▶ [Exercise goal]
According to the travel story about a family camping safari in Namibia, in which city did the family meet the parents before flying on together?

▶ [Text shown]
My parents took us up on our suggestion to join this leg of our trip. We met them in Frankfurt and then flew the ten hours to Namibia together. The reunion was so sweet; once Quinn spotted her Popa at the gate, she flew down the airport hallway and crashed into his open arms. Mackenzie landed in her Omi’s arms and was immediately covered in a thousand kisses. I would do that scene over and over if I could.
My own desire to go to Africa started when I was Mackenzie’s age. I watched movies, read books and looked cravingly at photo after photo of this continent until well into my adulthood. I began the sales pitch to my parents back in July; enthusiastically painting my vision of Africa for them as we sat around the campfire at our favorite family camp spot. To further entice them into joining, Mackenzie happily added that Africa was her chosen place to celebrate her birthday. My parents gave me my appreciation and need for outdoor adventures, which I hope I am also passing on to my daughters. My mom loves to tell the story of camping with my dad when she was eight months pregnant. How she fished with my sister on her hip and me in her belly; got sick on hotdogs and marshmallows. How my dad dug a hole underneath the tent with the hope that this little streak of genius would allow her to comfortably sleep while resting her heavy, Baby-Amy-filled belly in the hole (didn’t work, but what a guy). I remember my excitement at receiving my first backpacking pack, baseball hat and fishing pole for Christmas when I was ten. I logged many a wilderness mile with that pack on my back, hat on my head and pole in my hand. What a gift to add a camping safari in Africa to my bank of outdoor adventure memories with them and for my kids to have those memories with them too.
Our research and planning landed us on a self-drive tour through the country complete with 4 x 4 trucks supplied with camping gear and two-man tents harnessed to their roofs. The girls were giddy when they saw the pictures of the trucks, enamored with the idea of how the tents open up on the roofs and a ladder drops to the ground for them to climb into their kingdom.
The eleven-day route took us from Windhoek, the capital and largest city in Namibia, north to Etosha National Park, west to Damaraland and then to the coastal town of Swakopmund, south to Sesriem and the red sand dunes of Sossusvlei then finally to the Kalahari Desert before heading back to Windhoek.
The time change and driving conventions were the first challenges to overcome when we arrived in Windhoek. As we ventured out to find groceries for our trip, I watched through finger-covered-eyes as Jacob wrestled his brain into driving on the left side of the road while simultaneously yelling unheard warnings to my Dad to, “stay left!” . The travel agent through Cardboard Box who arranged our trip, knew what she was doing when she booked our first night in Windhoek at a bed and breakfast. After our heart stopping tour of the city, we relaxed on the veranda with a beer while jet lag seeped into our bodies. My mom and I suppressed secret giggles as my Dad lost his battle, his neck too tired to hold up his head.
Once we got on the road the next morning, I felt like we were on some kind of crazy theme park safari ride. Our trucks running in a track, taking us to the perfectly timed and choreographed mechanical warthog by the roadside with the bright blue bird perched on his back. Like the Jaws ride at the Universal Studios of my childhood, a lion would come bursting out of the bush at any moment. However, one turn of the knob on the radio and the car filled with the sound of a DJ speaking an African language complete with clicks and I realized that the warthog was real and this was no theme park.

▶ [Recorded data]

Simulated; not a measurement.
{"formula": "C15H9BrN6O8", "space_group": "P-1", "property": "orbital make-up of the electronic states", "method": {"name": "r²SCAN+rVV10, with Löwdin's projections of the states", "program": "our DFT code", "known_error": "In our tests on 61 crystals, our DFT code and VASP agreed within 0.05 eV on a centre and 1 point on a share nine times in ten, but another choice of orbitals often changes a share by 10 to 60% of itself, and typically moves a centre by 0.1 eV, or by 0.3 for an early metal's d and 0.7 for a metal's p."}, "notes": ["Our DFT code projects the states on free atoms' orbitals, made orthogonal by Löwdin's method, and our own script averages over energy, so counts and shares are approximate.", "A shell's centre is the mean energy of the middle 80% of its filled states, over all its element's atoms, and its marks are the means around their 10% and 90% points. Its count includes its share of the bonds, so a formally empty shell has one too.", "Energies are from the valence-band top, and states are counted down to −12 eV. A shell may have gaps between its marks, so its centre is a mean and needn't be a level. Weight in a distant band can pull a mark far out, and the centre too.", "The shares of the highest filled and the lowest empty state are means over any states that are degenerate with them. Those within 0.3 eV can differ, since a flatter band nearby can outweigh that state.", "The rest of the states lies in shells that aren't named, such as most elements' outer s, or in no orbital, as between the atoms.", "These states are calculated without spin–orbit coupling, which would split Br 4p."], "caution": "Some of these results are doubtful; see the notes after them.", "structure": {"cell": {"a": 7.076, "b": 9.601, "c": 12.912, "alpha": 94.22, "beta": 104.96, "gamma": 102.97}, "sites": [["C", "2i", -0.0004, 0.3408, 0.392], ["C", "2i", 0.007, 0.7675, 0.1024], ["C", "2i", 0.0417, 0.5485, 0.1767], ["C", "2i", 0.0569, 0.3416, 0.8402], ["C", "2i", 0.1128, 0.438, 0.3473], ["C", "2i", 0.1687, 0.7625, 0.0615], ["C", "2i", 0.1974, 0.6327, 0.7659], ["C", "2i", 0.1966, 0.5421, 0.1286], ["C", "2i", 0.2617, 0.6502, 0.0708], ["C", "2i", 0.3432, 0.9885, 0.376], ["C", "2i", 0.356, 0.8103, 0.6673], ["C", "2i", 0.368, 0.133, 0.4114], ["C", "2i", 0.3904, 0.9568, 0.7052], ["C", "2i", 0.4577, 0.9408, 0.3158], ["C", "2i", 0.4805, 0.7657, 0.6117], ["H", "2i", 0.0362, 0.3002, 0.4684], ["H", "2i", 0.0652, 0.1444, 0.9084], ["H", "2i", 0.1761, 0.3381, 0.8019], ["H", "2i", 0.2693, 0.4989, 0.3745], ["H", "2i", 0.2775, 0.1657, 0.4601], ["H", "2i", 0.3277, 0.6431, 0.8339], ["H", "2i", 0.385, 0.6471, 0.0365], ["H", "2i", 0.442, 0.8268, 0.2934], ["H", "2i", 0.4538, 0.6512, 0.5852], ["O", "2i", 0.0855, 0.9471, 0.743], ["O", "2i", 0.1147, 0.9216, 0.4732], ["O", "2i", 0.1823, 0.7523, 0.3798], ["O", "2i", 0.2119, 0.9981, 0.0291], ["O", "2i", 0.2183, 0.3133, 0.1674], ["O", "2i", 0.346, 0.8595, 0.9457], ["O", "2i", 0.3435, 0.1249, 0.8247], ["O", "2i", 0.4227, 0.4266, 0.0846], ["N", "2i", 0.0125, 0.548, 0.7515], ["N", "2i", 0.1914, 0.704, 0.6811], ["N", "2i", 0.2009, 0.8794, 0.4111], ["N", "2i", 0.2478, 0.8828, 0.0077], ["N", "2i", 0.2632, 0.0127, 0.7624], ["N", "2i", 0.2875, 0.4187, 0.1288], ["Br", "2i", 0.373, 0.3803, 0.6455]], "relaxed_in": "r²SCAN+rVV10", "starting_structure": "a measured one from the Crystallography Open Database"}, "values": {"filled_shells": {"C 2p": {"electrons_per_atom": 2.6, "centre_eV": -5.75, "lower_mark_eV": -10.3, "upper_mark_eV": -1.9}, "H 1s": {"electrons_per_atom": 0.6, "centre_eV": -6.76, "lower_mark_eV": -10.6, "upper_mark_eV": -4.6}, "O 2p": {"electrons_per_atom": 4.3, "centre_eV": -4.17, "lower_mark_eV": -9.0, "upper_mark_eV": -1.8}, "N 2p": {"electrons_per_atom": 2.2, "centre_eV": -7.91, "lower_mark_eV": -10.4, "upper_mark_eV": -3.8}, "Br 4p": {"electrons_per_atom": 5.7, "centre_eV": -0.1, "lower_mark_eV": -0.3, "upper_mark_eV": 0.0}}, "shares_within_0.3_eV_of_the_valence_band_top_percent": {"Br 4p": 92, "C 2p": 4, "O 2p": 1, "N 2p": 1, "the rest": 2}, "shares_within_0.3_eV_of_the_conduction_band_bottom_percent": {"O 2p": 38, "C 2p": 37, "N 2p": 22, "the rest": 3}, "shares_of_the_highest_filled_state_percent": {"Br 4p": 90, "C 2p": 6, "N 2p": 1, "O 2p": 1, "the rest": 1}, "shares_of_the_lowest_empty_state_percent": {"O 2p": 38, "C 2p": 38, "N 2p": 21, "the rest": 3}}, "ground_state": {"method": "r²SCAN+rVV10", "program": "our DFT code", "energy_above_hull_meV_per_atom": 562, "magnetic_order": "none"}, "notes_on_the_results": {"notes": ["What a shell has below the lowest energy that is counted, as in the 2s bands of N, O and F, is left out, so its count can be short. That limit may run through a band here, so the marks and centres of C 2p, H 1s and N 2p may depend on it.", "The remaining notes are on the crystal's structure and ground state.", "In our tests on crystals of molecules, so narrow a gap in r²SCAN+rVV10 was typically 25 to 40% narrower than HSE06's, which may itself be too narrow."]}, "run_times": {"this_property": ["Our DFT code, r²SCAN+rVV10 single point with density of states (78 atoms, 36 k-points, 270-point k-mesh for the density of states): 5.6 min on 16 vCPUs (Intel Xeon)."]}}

▶ [Expected answer]
Frankfurt